A week before the Kabali teaser, Yash Raj Films (YRF) outed the second teaser of the film Sultan about a wrestler’s struggles. While teaser 1 was actually an effort in building up the persona of the male protagonist — watch Salman emerge from the dust, fall and rise again menacingly — teaser 2 was dedicated to the female protagonist played by Anushkha Sharma. The second Fan teaser, also from YRF, was less direct, more dramatic. The teasers of both films — Sultan is slated to be released in July — were created by Mohit Sajnaney.
For those who missed the teaser of Shoojit Sircar’s Piku, it is not too late. The clip shows the three lead characters, played by Amitabh Bachchan, Irrfan Khan and Deepika Padukone, in an argument over the film’s trailer. And after the images and witty dialogues have zip, zap, zoomed away, Piku’s Baba’s impatient summons rings in your ears — “Pikuuuu, Aaai Pikuuu” — at once familiar and intriguing. According to some reports, Deepika herself came up with the idea.
If there are so many styles, there are also so many editors. Oftentimes, the same film has different editors for the film, the trailer and the teaser. Do the different formats need different skills?
“I think a good editor is well equipped to cut for any medium,” says Saigal. “An editor who’s editing a film generally would not have time to cut promo teasers. Then again, the film editor follows the director’s vision, whereas the trailer editor has to follow the marketing team or the producer,” she explains.
Sajnaney believes creating a trailer is more challenging than editing a film. “But there are various reasons for having different people for the two jobs. The primary reason is to bring a fresh mind and a fresh angle,” he holds.
The thrill of the tease is further sustained by weaving little ceremonies around the teaser. The second Sultan teaser was released by Salman Khan on Anushka Sharma’s birthday, the second Fan teaser on Shah Rukh Khan’s 50th birthday by SRK himself on Twitter — not happy coincidences, but part of a closely orchestrated marketing plan.
“The landscape of the movie industry has been changing rapidly especially with the advent of digital marketing. It allows filmmakers to connect with their audiences like never before,” says Gautam B. Thakker, CEO, Everymedia Technologies Pvt. Ltd, a leading integrated marketing communications company.
A team of experts at Everymedia uses various tools for real-time conversation monitoring, sentiment analysis and geo-targeting to collect data from various digital platforms. The team also conducts ground level surveys to collect inputs from non-digital sources.
“Based on the data, we advise our clients about what the best launch environment would be. This includes deciding the best time and date as well as the best platform on which to launch the teaser/trailer,” Thakker says.

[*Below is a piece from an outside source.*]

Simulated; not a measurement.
{"material": "amorphous Ta₆₂Nb₂₃B₈Pd₇", "nominal_atomic_percent": {"B": 8.0, "Nb": 23.0, "Pd": 7.0, "Ta": 62.0}, "how_its_cells_were_made": "The learned potential PET-MAD-S 1.6 cooled 6 melts of about 100 atoms (starting temperature 4500 K) at 120 K/ps, with its pressure corrected to DFT's, to 45% of their starting temperature, and then to 300 K in a few ps. VASP, in r²SCAN at one k-point, without spin, then relaxed each glass's atoms and volume at 0 K. So fast a quench leaves more disorder than a real glass has, and the composition may really crystallise or unmix.", "cell": "Number 1 of 6. One cell's values scatter about the glass's.", "atoms_in_the_cell": {"B": 8, "Nb": 23, "Pd": 7, "Ta": 61}, "structure": {"method": "A learned potential's quench, relaxed in r²SCAN by VASP.", "cubic_cell_side_angstrom": 11.974, "positions_angstrom": {"B": [[6.39, 11.95, 7.14], [1.58, 8.5, 7.61], [10.48, 10.86, 11.49], [5.99, 10.43, 2.88], [1.19, 7.36, 4.17], [11.67, 5.22, 2.49], [5.6, 2.01, 4.29], [11.58, 5.68, 10.34]], "Nb": [[1.43, 6.62, 6.58], [6.91, 5.67, 0.63], [1.97, 11.77, 1.28], [6.84, 1.61, 8.55], [6.04, 8.54, 4.37], [8.72, 8.17, 8.38], [3.93, 1.95, 0.46], [8.07, 3.14, 3.64], [5.59, 8.44, 1.62], [9.06, 11.0, 6.69], [8.68, 3.72, 6.92], [1.37, 2.27, 11.33], [9.51, 1.1, 2.55], [8.8, 8.44, 5.19], [0.0, 7.77, 9.32], [11.42, 0.06, 1.21], [3.42, 10.19, 3.56], [9.41, 5.76, 11.18], [3.51, 1.18, 3.49], [7.47, 10.78, 9.32], [0.19, 4.58, 0.23], [11.17, 8.82, 6.92], [4.16, 5.74, 1.74]], "Pd": [[1.73, 6.83, 11.15], [10.63, 6.17, 6.13], [7.68, 2.76, 0.73], [2.45, 3.52, 2.06], [9.76, 8.83, 11.17], [5.73, 4.07, 8.08], [4.3, 6.11, 5.94]], "Ta": [[0.57, 9.77, 11.4], [7.52, 1.27, 5.61], [7.46, 10.55, 0.73], [6.63, 0.82, 2.48], [3.95, 2.47, 9.47], [10.32, 1.44, 5.2], [6.67, 9.68, 6.71], [0.85, 9.27, 2.51], [2.89, 11.69, 10.7], [1.39, 10.54, 8.47], [4.63, 11.33, 1.27], [8.96, 0.63, 10.97], [11.26, 7.19, 0.73], [3.94, 5.96, 8.77], [10.74, 10.35, 4.47], [10.39, 10.48, 9.16], [1.76, 1.58, 8.24], [5.4, 11.49, 4.97], [3.05, 4.5, 11.49], [5.67, 3.84, 11.0], [9.71, 1.28, 8.08], [9.48, 4.92, 1.9], [11.89, 11.94, 6.77], [1.59, 6.48, 1.94], [0.81, 11.97, 3.82], [1.3, 9.39, 5.37], [7.36, 8.11, 11.18], [6.68, 6.72, 6.74], [10.15, 5.67, 8.51], [8.42, 5.83, 4.64], [6.29, 3.94, 5.59], [11.86, 0.43, 10.26], [10.99, 3.23, 9.64], [8.37, 7.61, 2.04], [10.1, 9.75, 1.76], [4.54, 11.31, 8.38], [1.21, 5.03, 4.35], [1.35, 4.62, 9.19], [5.55, 3.35, 2.24], [2.93, 8.69, 9.59], [10.99, 7.17, 3.6], [5.95, 0.73, 11.03], [5.15, 9.89, 10.99], [7.06, 5.89, 9.48], [3.01, 8.91, 0.68], [1.49, 2.27, 5.22], [0.11, 2.68, 2.49], [5.68, 8.31, 8.83], [2.71, 11.71, 6.06], [4.5, 1.78, 6.44], [11.76, 3.6, 6.93], [4.75, 6.96, 11.21], [3.37, 7.49, 3.93], [6.08, 5.92, 3.45], [10.63, 4.09, 4.35], [10.27, 2.65, 0.26], [3.78, 8.91, 6.68], [8.28, 3.38, 10.02], [8.05, 10.73, 3.77], [2.89, 4.03, 6.97], [3.88, 3.91, 4.34]]}}, "density": {"method": "The volume that VASP's r²SCAN gave after the learned potential's quench.", "known_error": "Against 31 measured amorphous metals it was 3% high on average, and its root-mean-square error in a change was 9%.", "g_per_cm3": 13.5}, "resistivity": {"method": "Calculated by the Kubo–Greenwood formula, in r²SCAN without spin, by our plane-wave PAW DFT code, at 500 eV on a shifted 3×3×3 mesh. The formula's delta function is broadened to a half-width of 0.1 eV at 1/e of its height. The conductivity is averaged over the axes. The structure is VASP's relaxed one, with no thermal motion, so the temperature enters only by the Fermi function. Spin–orbit coupling, localisation beyond the cell, and a real sample's impurities, voids and surfaces are left out.", "known_error": "It narrowly missed our bar on 93 measured amorphous metals with under 40% of Mn, Fe and Co. It was about 10% low on average, and the root-mean-square error of the logarithm was 26% (32% among films), against 53% for one constant. By a split made afterwards, the 71 that are based on transition metals give 21% against 28%, with 83% of clearly different pairs in the right order, where our bar is 85%. All ten that measure over 300 µΩ cm came out at 0.4 to 0.7 of that. Only one of the 93 held nitrogen, and none was a boride or phosphide of an early transition metal.", "at_300_k_microohm_cm": 145.0, "at_other_broadenings_microohm_cm": {"0.05 eV": 143.0, "0.2 eV": 145.0, "0.4 eV": 139.0}, "notes_on_the_results": {"cautions": ["Among the checked alloys that were calculated at 100 to 200 µΩ cm, one constant did as well as this method (22%), so a small difference from another such alloy may not be real."]}}, "density_of_states": {"method": "Our sums over the same levels, in r²SCAN without spin, by our plane-wave PAW DFT code, each broadened by exp(−x²/s²) with s = 0.15 eV, and counting both spins.", "known_error": "It wasn't checked against measurements. A measured Sommerfeld coefficient is larger than the bare one, by the electrons' coupling to vibrations and spins.", "at_the_fermi_level_per_ev_and_atom": 0.8}, "run_times": ["r²SCAN ground state and Kubo–Greenwood sums in our DFT code (99 atoms): 373 s on 16 vCPUs (AMD EPYC)."]}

So much hoopla for something that is barely a minute long?
“The hoopla is often ‘created’ because there are ways of ensuring likes or views by paying money,” says trade analyst Komal Nahta. According to him, the genuine hits could translate into box-office collections, but there’s no guarantee that they would.
According to Amrita Talwar, senior marketing manager, HarperCollins, book trailers are no longer seen as a viable marketing tool. “It used to be a couple of years back, when we cut one for Amish’s Immortals of Meluha. In fact, till last year, we came up with these trailers, but not this year.”
Revenue or no revenue, good returns or not, Ramanathan applauds this visual trend. “I think it is a positive mood that we can access content now in different ways and this is bringing a new understanding to how multi-media and multi-form something can be.”